I'm not for Condi for any of the "reasons" listed above. Everything needed in the foreign policy, and national security policy fields was encompassed by the Cold War, so it's actually the perfect base for her part in the Bush administration. For POTUS, you need an understanding of retail politics, thus the Sam Rayburn line vis the Kennedy cabal, "I wish one of them had once run for county sheriff." She's smart enough to know this
G is the choice of party hacks, because he'll do well in a general if he can hold the base. If your only aim is to hold power, then he da man. Some of us desire more.
Richardson an able administrator? Loved the job he did at the AEC. Is there anything the Chinese don't know about our atomic weapons now? He's a democrat hack.
Casca at February 21, 2007 10:33 AM
I truly sympathize with the blogger's anger.
The harsh reality is this: Most Americans, especially voters, do not care about Sunnis killing Shias. Vice versa.

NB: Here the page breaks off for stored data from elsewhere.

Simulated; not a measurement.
{"formula": "GdPS", "space_group": "Pnma", "property": "electronic permittivity and Born charges", "method": {"name": "HSE06 perturbation theory, with the ions held, on the structure from r²SCAN, in its magnetic order and averaged over that order's domains", "program": "dft", "known_error": "In our tests of HSE06 on 15 magnetic insulators, beside four in which it gave no value or didn't finish, the electronic permittivity was typically 6% from the measured one, and no crystal's mean error was much over 10%, except in two compounds of Eu, whose values were 20 and 51% too high."}, "notes": ["The structure's stability wasn't tested in HSE06.", "The remaining notes are on the crystal's structure and ground state.", "r²SCAN can choose the wrong magnetic order, or give one to a crystal that really has none."], "caution": "Some of these results are doubtful; see the notes after them.", "structure": {"cell": {"a": 5.442, "b": 5.391, "c": 16.828}, "sites": [["Gd", "4c", 0.0133, 0.25, 0.1475], ["Gd", "4c", 0.4852, 0.25, 0.8621], ["P", "8d", 0.2011, 0.5408, 0.9971], ["S", "4c", 0.0096, 0.25, 0.317], ["S", "4c", 0.4865, 0.25, 0.6889]], "relaxed_in": "r²SCAN", "starting_structure": "a measured one from the Crystallography Open Database"}, "values": {"electronic_permittivity": null, "refractive_index": null, "principal_refractive_indices": null, "birefringence": null, "reflectance_below_the_gap": null, "electronic_polarisability_Å3_per_formula_unit": null, "electronic_permittivity_tensor": null, "born_charges_e": null}, "ground_state": {"method": "r²SCAN", "program": "dft", "energy_above_hull_meV_per_atom": 0, "magnetic_order": "antiferromagnetic"}, "notes_on_the_results": {"notes": ["The numbers that follow are only as calculated, and are too unsure to count as results. The response to a field didn't converge with the k-points of our usual mesh, and a run on a finer one gave no result.", "Electronic permittivity ε∞, with the ions held: 9.01 along a, 10.49 along b and 8.75 along c, with a mean of 9.42. Well below the gap and above the vibrations, the mean gives a refractive index of 3.069, and the birefringence is 0.280.", "Born charges in e, as means over directions: Gd1 +3.75 (principal values +3.21, +3.84 and +4.21), Gd2 +3.71 (principal values +3.39, +3.60 and +4.15), P −1.11 (principal values −1.52, −1.20 and −0.61), S1 −2.69 (principal values −2.93, −2.78 and −2.35), S2 −2.55 (principal values −2.84, −2.54 and −2.27).", "Where the gap without exact exchange is narrow or closed, as it is here, HSE06's electronic permittivity can be far off.", "The remaining notes are on the crystal's structure and ground state.", "Learned potentials relaxed some other structures of this formula and put them higher, and DFT didn't calculate them, so one may still be lower.", "At its size, the gap in r²SCAN is typically 20 to 40% too narrow, by our tests, and can be under half the real one."]}, "run_times": {"this_property": ["HSE06 single point (48 atoms, 8 k-points, spin-polarised): 91 s on 16 vCPUs (AMD EPYC).", "HSE06 DFPT permittivity and Born charges with their ground state (48 atoms, 8 k-points, spin-polarised): 8.3 h on 32 vCPUs (Intel Xeon).", "PBEsol single point, 2 runs (48 atoms, spin-polarised): 18 s (16 k-points) and 78 s (48 k-points) on 16 vCPUs.", "PBEsol single point with band energies, 2 runs (48 atoms, 48 k-points, spin-polarised): 2.6 min (bands at 50 k-points) and 6.6 min (bands at 127 k-points) on 16 vCPUs (Intel Xeon).", "HSE06 DFPT permittivity and Born charges with their ground state, unfinished (48 atoms, 36 k-points, spin-polarised): 20 h on 32 vCPUs (Intel Xeon).", "Together these used 909 vCPU-hours."]}}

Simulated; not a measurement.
{"formula": "Li9NS3", "space_group": "Pm-3m", "property": "electric field gradients and quadrupole couplings", "method": {"name": "r²SCAN", "program": "dft", "known_error": "In our tests on 74 crystals, 83 quadrupole couplings of various elements lay typically 10% from the measured ones, and within 25% four times in five, though small ones can be far off."}, "notes": ["The gradients are for atoms at rest. Vzz is the tensor's principal value of largest size. A coupling is the size of eQVzz/h, for the isotope's tabulated quadrupole moment Q (Stone, IAEA, INDC(NDS)-0833, 2021). A site's number counts its element's sites in the structure's order.", "The remaining notes are on the crystal's structure and ground state.", "The gap in r²SCAN is typically 20 to 30% too narrow, by our tests."], "values": {"sites": {"Li1": {"Vzz_1e21_V_per_m2": 0.0}, "Li2": {"Vzz_1e21_V_per_m2": -0.29, "asymmetry": 0.0, "Vzz_axis": "along ⟨111⟩ (towards a neighbouring N)", "isotope": "7Li", "quadrupole_coupling_size_MHz": 0.277, "highest_NQR_line_MHz": 0.138}, "N": {"Vzz_1e21_V_per_m2": 0.0}, "S": {"Vzz_1e21_V_per_m2": 1.79, "asymmetry": 0.0, "isotope": "33S", "quadrupole_coupling_size_MHz": 3.01, "highest_NQR_line_MHz": 1.51}}}, "structure": {"cell": {"a": 5.484}, "sites": [["Li", "1a", 0, 0, 0], ["Li", "8g", 0.2835, 0.2835, 0.2835], ["N", "1b", 0.5, 0.5, 0.5], ["S", "3d", 0.5, 0, 0]], "relaxed_in": "r²SCAN", "starting_structure": "a calculated one from the Materials Project"}, "ground_state": {"method": "r²SCAN", "program": "dft", "energy_above_hull_meV_per_atom": 6, "magnetic_order": "none"}, "run_times": {"this_property": ["r²SCAN single point with electric field gradients (13 atoms, 256 k-points): 4 s on 4 vCPUs (AMD EPYC)."]}}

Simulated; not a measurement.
{"step": "IrCl3* + B* → IrCl2* + BCl*", "face": "Ir(111)", "method": "r²SCAN+rVV10 single points in two plane-wave PAW programs, our DFT code and VASP 6.6.1 (at 600 eV, mostly on its GW or hard potentials, with real-space projectors and from a rough start in RPBE), on a saddle and the minima on its two sides, as rev-vdW-DF2 made them from a learned potential's path. They share the slab of 96 atoms, the k-mesh and the smearing. Both values are without spin, so that they can be compared. rev-vdW-DF2 found no moment at the saddle, though r²SCAN may have a lower, magnetic state. The minima needn't be the lowest states of the reactants and products, and a star marks what is adsorbed. This tests the programs, and says nothing of the functional's own error.", "bonded": {"before": "Ir to 2 Ir; Cl to 1 Ir (×2); B to 3 Ir", "top": "Ir to 3 Ir; Cl to 1 Ir (×2); B to 3 Ir", "after": "Ir to 3 Ir; Cl to 1 Ir (×2); B to 3 Ir"}, "top_above_the_minimum_before_it_eV": {"our DFT code": 0.605, "VASP": 0.607, "difference": "0.002 eV, 0.3% of their mean size"}, "top_above_the_minimum_after_it_eV": {"our DFT code": 1.342, "VASP": 1.344, "difference": "0.002 eV, 0.1% of their mean size"}, "run_times": ["r²SCAN+rVV10 single point on a slab in our DFT code, with a search for lower electronic states, 3 runs (101 atoms): 356 to 1,517 s each on 16 vCPUs (AMD EPYC, Intel Xeon)."]}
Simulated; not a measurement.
{"formula": "MgTiSn(PO4)3", "space_group": "R3c", "property": "magnetic ground state among collinear orders", "method": {"name": "r²SCAN+U (U = 1.4 eV on Ti)", "program": "dft", "known_error": "On oxides and halides with a U in our tests, it told rightly whether a magnet has a net moment or is an antiferromagnet in 158 of 184, missed measured ordered moments by 0.3 μB on average, and gave an order to 10 of 11 that really have none. Its competing phases and elements may have used any of our builds. Put on one zero, their energies agreed within 0.13 meV per atom in nine of ten, but about one magnetic run in fifty ended in another state."}, "notes": ["The moments are spins alone, and a site's is that within a sphere whose radius is about 0.4 of its atom's shortest bond.", "The values with spin–orbit coupling rest on a further run, with no atom moved and the spins started along c. All the others leave it out.", "A U can give moments to a compound with one d electron that really has none, as it does the metal SrVO₃, and VO₂, whose ions really pair."], "caution": "Some of these results are doubtful; see the notes after them.", "structure": {"cell": {"a": 8.684, "c": 20.731}, "sites": [["Mg", "6a", 0, 0, -0.0003], ["Ti", "6a", 0, 0, 0.1394], ["Sn", "6a", 0, 0, 0.3516], ["P", "18b", -0.0012, 0.2975, 0.2446], ["O", "18b", 0.013, 0.1789, 0.9208], ["O", "18b", 0.1304, 0.4647, 0.9732], ["O", "18b", 0.1409, 0.4605, 0.8517], ["O", "18b", 0.1637, 0.4832, 0.2374]], "relaxed_in": "r²SCAN+U (U = 1.4 eV on Ti)", "starting_structure": "a calculated one from the Materials Project"}, "values": {"magnetic_order": "ferromagnetic", "kind_of_order_is_decided_in_this_method": false, "net_moment_μB_per_formula_unit": 1.0, "magnetisation_T": 0.052, "site_moments_μB": {"Ti": 0.71}, "with_spin_orbit": {"sizes_of_spin_moments_μB": {"Ti": 0.71}, "net_spin_moment_μB_per_formula_unit": 1.0}, "without_it_on_the_same_k_points": {"sizes_of_spin_moments_μB": {"Ti": 0.71}, "net_spin_moment_μB_per_formula_unit": 1.0}, "list_of_orders": [{"order": "parallel spins", "energy_meV_per_magnetic_atom": 0}, {"order": "spins opposed in 1/3 of the Ti–Ti pairs at 6.09 Å", "energy_meV_per_magnetic_atom": 0.1}, {"order": "spins opposed in half of the Ti–Ti pairs at 6.09 Å", "energy_meV_per_magnetic_atom": 0.1}, {"order": "spins opposed in 2/3 of the Ti–Ti pairs at 6.09 Å", "energy_meV_per_magnetic_atom": 0.1}, {"order": "spins opposed in all of the Ti–Ti pairs at 6.09 Å", "energy_meV_per_magnetic_atom": 0.2}]}, "ground_state": {"method": "r²SCAN+U", "program": "dft", "energy_above_hull_meV_per_atom": 39}, "notes_on_the_results": {"notes": ["By their coarse meshes of k-points, the list's energies can be several meV off.", "The lowest orders that were compared lie within 1 meV per magnetic atom of each other, so in this method the crystal would order only below about 10 K, if at all, unless other pairs of spins couple more strongly.", "The magnetic order is undecided, since the lowest states are too close to rank with confidence. One of them has opposed spins and no net moment, and the values are for another.", "This is the lowest state found from six collinear starts. The list's distances and energies, per Ti, are from rougher runs with fewer k-points, on the structure relaxed from parallel spins. The list leaves out the state without moments, which lies at +956.", "The electrons with a U may settle in several states, and this is the lowest that a search found in this cell."]}}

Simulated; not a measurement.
{"formula": "WFeB", "space_group": "Pnma", "property": "magnetic moments under pressure", "method": {"name": "r²SCAN, from cells of slightly less and more volume with the shape and atoms relaxed, at 0 K", "program": "dft", "known_error": "In our tests of r²SCAN on three strongly magnetic metals, the net moment's fall with pressure was within 12% of the measured one in two of them, but three times too small in YFe₂, and in 29 crystals whose d ln m/d ln V was 1 or more, another meta-GGA found no magnetic order in half, and typically differed by a factor of two in the rest."}, "notes": ["The values leave out spin–orbit coupling.", "The remaining notes are on the crystal's structure and ground state.", "r²SCAN puts the magnetic metals Cr, Fe and Co too low in energy beside many of their compounds, so one that has been made can seem unstable, most of all where that element is among its competing phases.", "r²SCAN can give a metal moments that are too large, or that the real one lacks, and can choose the wrong order."], "values": {"log_moment_slope_with_log_volume": 2.58, "hydrostatic_bulk_modulus_GPa": 284}, "structure": {"cell": {"a": 5.798, "b": 3.145, "c": 6.884}, "sites": [["W", "4c", 0.0321, 0.25, 0.1695], ["Fe", "4c", 0.1398, 0.25, 0.5589], ["B", "4c", 0.2624, 0.25, 0.865]], "relaxed_in": "r²SCAN", "starting_structure": "a calculated one from the Materials Project"}, "ground_state": {"method": "r²SCAN", "program": "dft", "energy_above_hull_meV_per_atom": 14, "magnetic_order": "antiferromagnetic"}, "notes_on_the_results": {"notes": ["With 2% less and more volume (steps of 0.02 in ln V), and the shape and atoms relaxed, in the same magnetic order, the pressure changes by +5.96 and −5.40 GPa, which is a bulk modulus of 284 GPa. Each 1% of volume changes a by 0.28%, b by 0.31% and c by 0.41%.", "The integral of the spin density's size, which is 0.78 μB per atom, changes by −5.18% when squeezed and by +5.15% when stretched, so d ln m/d ln V is 2.58."]}, "run_times": {"this_property": ["r²SCAN relaxation in a fixed cell, 6 runs (12 atoms, 660 k-points, spin-polarised): from 21 s (2 steps) to 49 s (4 steps) on 16 vCPUs (AMD EPYC), summing to 3.8 min."]}}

They do care about US soldiers dying in the middle of a sectarian war.
I knew the blood feuds would happen. Why? Would Sunni and Shias bury the hatchet and look to a future Iraq without Hussein. Highly unlikely.
What were the qualifications for any Iraqi to work for Saddam Hussein? You had to do 2 things:
1. Murder someone from your own tribe.
2. Murder someone from an opposing tribe.
That was the prerequisite before being hired. So the future employee would look to the very scary Hussein and his Ba'th tribe for protection from the 2 blood feuds. Now this has been in practice nationwide since 1979, officially. Some say it was in practice since 1968, when Hussein was the secret police chief/vice president under his cousin Ahmed Hassan al-Bakr's presidency. How many ordered executions would follow after the person was hired?
A lot of blood feuds are going to be repaid at a tremendous price before peace is achieved.
Any future POTUS is going to have to figure out:
1. Reduce the number of deaths of US soldiers without leaving the area.
2. Try to encourage a peaceful end of the insurgency between the main sectarian groups.
The first option is the only goal any POTUS needs to achieve at all costs. The second is just a symbolic gesture.
Joe at February 21, 2007 10:42 AM
> thus the Sam Rayburn line vis
> the Kennedy cabal,
Point well taken, but Matthews and others noted that what followed was the pinnacle of retail politics, the Johnson administration. (Texans!) And look what happened. We'll always be tempted by people who haven't made a living in politics.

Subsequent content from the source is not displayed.